Scan the entries for lines containing the string "cell". Reply with how many there are, and nothing else.
(Data in this exercise)
- Sr2AgGa in Amm2: HSE06 atomic volume 33 A^3/atom
- Ba2ZnO3 in Immm: HSE06 D_calc 6.126 g/cm³, ⟨dNN⟩ 2.235 Å, unit-cell edge length a 3.724 Å, b lattice parameter 4.276 Å, c 13.21 Å, Ba-site bond length averaged over the 7 nearest neighbours 2.775 Å
- strontium magnesium cobalt oxide Sr3MgCo2O6 in C2: PBEsol (remark: not the ground state) largest normal-mode wavenumber at the simulation cell's Brillouin-zone center 641.7 cm⁻¹, largest local magnetic moment (spin contribution) 2.252 μ_B, energy relative to the composition-weighted average of SrMgO2 and SrCoO2 in their P3121 forms 30.18 meV atom⁻¹
- ordered PtBr2.5Cl0.5I in Cm: rVV10 average distance from Cl to the nearest atom 2.489 Å, average distance from Br to the nearest atom 2.552 Å
- Ta-Nb-Co-Mo compound TaNb2Co2Mo in Cmmm: HSE06 lowest ω_opt(Γ) (< 0 if imaginary) 67.25 cm⁻¹
- TiSe2I2 in C2/m: DSH theoretical minimum vertical band gap 2.126 eV
- As2S2Se in R-3m: TASK hole conductivity effective mass (directional harmonic mean) 0.561 m_e
- Lu2BiSbO6 in R3: SCAN0 theoretical minimum vertical band gap 5.187 eV
- ordered Mg0.5Zn0.5O in R-3m: HSE06 theoretical minimum vertical band gap 4.061 eV [measured: Mg0.5Zn0.5O (alloy, P63mc): band gap = 4.5 eV (film)]
- ordered Cd0.5Hg0.25Zn0.25Se in P-4m2: AM05 (remark: doubtful: it includes the strain energy of another functional's geometry) formation energy from the elements -0.5 eV atom⁻¹
- lanthanum nickel antimonide LaNiSb2 in P4/nmm, -0.5% biaxial strain in the (110) plane: SevenNet-0 (machine-learned potential) atomic volume 24 A^3/atom
- Pd-Pt-Al compound Pd2PtAl in P4/mmm: LDA (remark: without LO-TO splitting) top zone-centre optical mode 345 cm⁻¹
- ordered In0.5Al0.5N in R-3m, +1.2% biaxial strain in the (0001) plane: r2SCAN atomic volume 11 A^3/atom
- HfRhBi in F-43m: N12 hole conductivity effective mass (directional harmonic mean) 0.237 m_e, Hill shear modulus 57.72 GPa, VRH Young's modulus 151.8 GPa, C11 216.0 GPa, C12 96.66 GPa
- Ra2Be4AsP3 in Amm2: HSE06 theoretical minimum vertical band gap 1.124 eV
- Ta-W-Al compound Ta4W3Al in Pmmm: WC electronic DOS in a window of about ±0.2 eV centered on the Fermi energy 0.537 states/eV per atom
(End Data in this exercise)
Your solution: 2